Saw this great article by Ted Dziuba that parallels my programming philosophy.

( In case you’re interested, here’s a reddit thread on the article. )

In short, the article states that much of what you want to accomplish with any project is possible with the standard, tried-and-true Unix tools. When you shun these tools in favor of the latest-and-greatest buzzword tool or library, you’re not only introducing a lot of unnecessary complexity at the get-go, but you’re taking on the responsibility of maintaining that code. You’re also introducing a lot of uncertainty by shunning a near-bulletproof method for a new-kid-on-the-block library that hasn’t had the benefit of being around the block a few billion times over the last 40 years.

I can’t tell you how many times others have looked at my code and called it “messy” because I tend to make use of standard Unix utilities rather than the newfangled libraries. Hey, I tell them, I just wanted to write a quick script that accomplishes a simple task in as little time as possible. I want it to be reliable, and I want it to “just work.” If I had done it your way, it would have taken me 6 hours instead of just 20 minutes. And it probably would have broken in a year or two. Unix’s find, xargs, cat, sort, wget, grep, awk, et al, all work splendidly. Why reinvent the wheel?

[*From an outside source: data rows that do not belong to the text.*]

Compound; Space group; Case; Theory; Remark; Result; measured
CsRbSnCl6; F-43m; -; LDA; doubtful; hole effective mass mh* harmonically averaged over directions 1.516 m₀; -
(110)-oriented InMgRuZr surface; P4mm, #99; 11.6 Å thick film; MS2; -; vacuum work function 4.2 eV; -
In3PSb2; Imm2; -; PBEsol; -; Debye temperature from elastic constants 220.8 K; -
ordered Ge0.5Si4.5C; Cm, #8; In substitutional on Si (site 4 of 9), 1 out of 18; PBEsol; doubtful: it relaxed to a cell whose proportions differ from the given one's by over 8%; substitutional energy 1.4 eV; -
(110)-oriented zinc-blende AlN surface; -; 4.6 Å thick film; r²SCAN; -; CBM depth below vacuum 3.3 eV; AlN (P63mc): electron affinity 1.9 eV
Co5Y; P6/mmm, #191; -; PBEsol; -; "mean density of states in a window of roughly ±0.4 eV centred on EF 1.376 states/eV per atom; spin polarization around the Fermi energy -71.78 %; max. atomic spin moment ms 1.571 μB"; ordered moment 1.74 μB (CaCu5 type, for Co, neutron diffraction)
Ba2O6SnTa; P4/mmm, #123; In substitutional on Sn, 1 out of 4; SevenNet-l3i5 (machine-learned potential); -; substitutional energy -1.2 eV; -
ScGe2SbSe5; P3m1; sheet, 1 layer; PBE; -; calculated band gap Eg 0.8 eV; -
BaF6PbSr; P3m1, #156; -; PBEsol; -; B0 69 GPa; -
STeW; R3m, #160; two-dimensional (2D) nanosheet, 4-layer slab; PBE+D3(BJ); doubtful; vacuum work function 5.7 eV; -
Ge3SnSi2N8; Pm; -; r²SCAN; -; calculated band gap Eg 2.7 eV; -
AlSiY; Cmcm, #63; -; LDA; doubtful: it includes the strain energy of another functional's geometry; formation enthalpy -0.7 eV per atom; -
SSc; Immm, #71; -; PBEsol; -; average volume per atom 17 Å³/atom; SSc (Fm-3m): volume 17.23 Å³/atom (diffraction)
Al11Nb2W2Zn; Cm, #8; near configuration; r²SCAN+SOC; -; mean density of states in a window of roughly ±0.4 eV centred on EF 0.229 states/eV per atom; -
AlCNbTi; P-6m2, #187; Sn substitutional on Al (next to 6 Al and 6 Ti), doped with 12.5% tin; WC; -; mean density of states in a window of roughly ±0.4 eV centred on EF 0.352 states/eV per atom; -
(001)-oriented beta-SiZr surface; -; 9.4 Å thick film; LDA; -; vacuum work function 3.8 eV; -
(100)-oriented HfOSi surface; P4/nmm, #129; 6.5 Å thick film; PBE; -; surface formation energy 1.1 J/m²; -
beta-Y2Si2O7; C2/m; -; PBEsol; doubtful: it includes the strain energy of another functional's geometry; formation enthalpy -3.3 eV per atom; -
ordered SnS0.5Se1.5; Cm, #8; two-dimensional (2D) nanosheet, 2-layer slab; r²SCAN+D3(BJ); -; "mean nearest-neighbor separation 2.648 angstrom; geometric thickness (center to center of the outermost atoms) 9.385 angstrom; average interlayer spacing 6.197 angstrom"; -
beta-Ga2O3; C2/m; (100) surface, 17.9 Å film; revPBE; -; calculated band gap Eg 2.3 eV; bulk Ga2O3 (β, C2/m): optical gap 4.7 eV (single crystal, (100) face, UV transmission)
BrCdInS2; C2/m, #12; -; PBE; -; "density ρ 4.880 g/cm^3; mean nearest-neighbor separation 2.652 angstrom; cell length a 13.26 angstrom; cell parameter along the b axis 3.875 angstrom; c 10.62 angstrom; lattice parameter β (conventional cell) 112.3 °"; -
Ag3AlCo8Ta4; I4/mmm, #139; -; PBE; doubtful; mean density of states in a window of roughly ±0.4 eV centred on EF 0.641 states/eV per atom; -
PtSSe; P3m1, #156; neutral H in an interstitial position, 24 atoms/cell; PBE; doubtful; "net magnetic moment of the simulation cell (spin only) 0.000 μB; max. atomic spin moment ms 0.000 μB"; -
Bi2Te3; R-3m, #166; two-dimensional (2D) nanosheet, 3-layer slab; PBE+D3(BJ); -; CBM depth below vacuum 4.4 eV; Bi2Te3 (R-3m): electron affinity 5.2 eV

Dziuba provides an excellent example:

Here’s a concrete example: suppose you have millions of web pages that you want to download and save to disk for later processing. How do you do it? The cool-kids answer is to write a distributed crawler in Clojure and run it on EC2, handing out jobs with a message queue like SQS or ZeroMQ.

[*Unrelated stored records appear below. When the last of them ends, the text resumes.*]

Calculated properties

1. ordered Al₁.₅Ga₀.₅O₃ (Cm), Ge dopant on a Ga site, on 1 of 4 sublattice sites: GGA-PBE lattice parameter a 12.16 Å, lattice parameter b 2.993 Å, cell length c 5.737 Å, average nearest-neighbor distance at the 6-coordinate dopant site 2.098 Å, per-atom volume change ΔV/V_0 1.268 %
2. ordered Hf₀.₅Zr₀.₅O₂ (C2/m): GGA-PBE bulk modulus B 176 GPa
3. ordered InP₀.₅Sb₀.₅ (P3m1), (112̄0) surface plane, 6.7-Å-thick slab: GGA-PBE EA 4.3 eV
4. GeSi₂C₂Sn (P3m1), neutral C vacancy (next to 4 Si), periodic cell with 24 atoms: AM05 average DOS within approximately ±0.4 eV of the Fermi level 0.190 states/eV per atom
5. titanium disilicide (C2/c), Al dopant on a Si site (12-fold site), on 1 of 20 sublattice sites: PET-OMAD-S (machine-learned potential) substitution energy E_sub 0.3 eV
6. cubic spinel germanium nitride, neutral Ge vacancy (6-fold site), periodic cell with 28 atoms: GGA-PBE (remark: doubtful: the moment doesn't fit the electron count, so bands are partly filled on this k-mesh) theoretical largest gap near E_F 1.043 eV, theoretical energy separation between the highest filled and lowest empty states 0.000 eV
7. SnPb₂GeSi₈ (Cm): GGA-PBE heat of formation 0.3 eV/atom
8. In₂GaAlN₄ (I4̄): GGA-PBEsol theoretical largest gap near E_F 0.950 eV, theoretical energy separation between the highest filled and lowest empty states 0.950 eV
9. zirconium tetraiodide (P2/c): PBE+D3(BJ) mass per unit volume 4.996 g/cc, ⟨d_NN⟩ 2.779 Å, lattice parameter a 7.166 Å, lattice parameter b 8.350 Å, cell length c 7.012 Å, lattice parameter β (conventional cell) 108.4 deg; vs experiment: density = 4.793 g/cm³ (monoclinic)
10. ordered TaAs₀.₅P₀.₅ (Imm2), (1 0 0) surface plane, 10.1-Å-thick slab: GGA-PBE electron work function 4.7 eV
11. MgCePd (P6̄2m), Cu dopant on a Pd site (9-fold site), on 1 of 9 sublattice sites: SevenNet-l3i5 (machine-learned potential) substitution energy E_sub 1.3 eV
12. MgCu2-type SrAl₂, Ba dopant on a Sr site, Ba doping level: 25%: PW91 average DOS within approximately ±0.4 eV of the Fermi level 0.516 states/eV per atom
Calculated properties

* tetragonal TiZr₂Cu (P4mm, #99): hybrid DFT (HSE06) calculated bandgap energy 0.00 eV
* trigonal MgSc₂SnO₆ (P3̄m1, #164): GW (G₀W₀@HSE06) calculated bandgap energy 2.93 eV
* rhombohedral Sc₄PtAg₂Ga (R3̄m, #166): vdW-DF-cx calculated bandgap energy 0.00 eV
* triclinic ordered LiAl₀.₅Ga₀.₅S₀.₅Se₁.₅ (P1, #1): hybrid DFT (HSE06) calculated bandgap energy 3.82 eV
* monoclinic SrGe₂I₆ (C2/m, #12), (001)-plane biaxial strain: -2%: hybrid DFT (HSE06) calculated bandgap energy 2.95 eV
* hexagonal Al₄SiC₄, (0001)-plane biaxial strain: -1%: r2SCAN-L calculated bandgap energy 1.30 eV; vs observed: unstrained Al4SiC4 (hexagonal wurtzite-type Al4SiC4, P63mc): band gap = 2.5 eV (phase modulated spectroscopic ellipsometry)
* CuGaO2 (Pna21): hybrid DFT (HSE06) calculated bandgap energy 1.28 eV; vs observed: optical gap = 1.47 eV (at an unstated temperature, by diffuse reflectance, on a powder)
* monoclinic Ga₂BNP₂ (Cm, #8): hybrid DFT (HSE06) calculated bandgap energy 1.09 eV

The Taco Bell answer? xargs and wget. In the rare case that you saturate the network connection, add some split and rsync. A “distributed crawler” is really only like 10 lines of shell script.

Moving on, once you have these millions of pages (or even tens of millions), how do you process them? Surely, Hadoop MapReduce is necessary, after all, that’s what Google uses to parse the web, right?

Pfft, fuck that noise:

find crawl_dir/ -type f -print0 | xargs -n1 -0 -P32 ./process

32 concurrent parallel parsing processes and zero bullshit to manage. Requirement satisfied.

Simple, yet brilliant.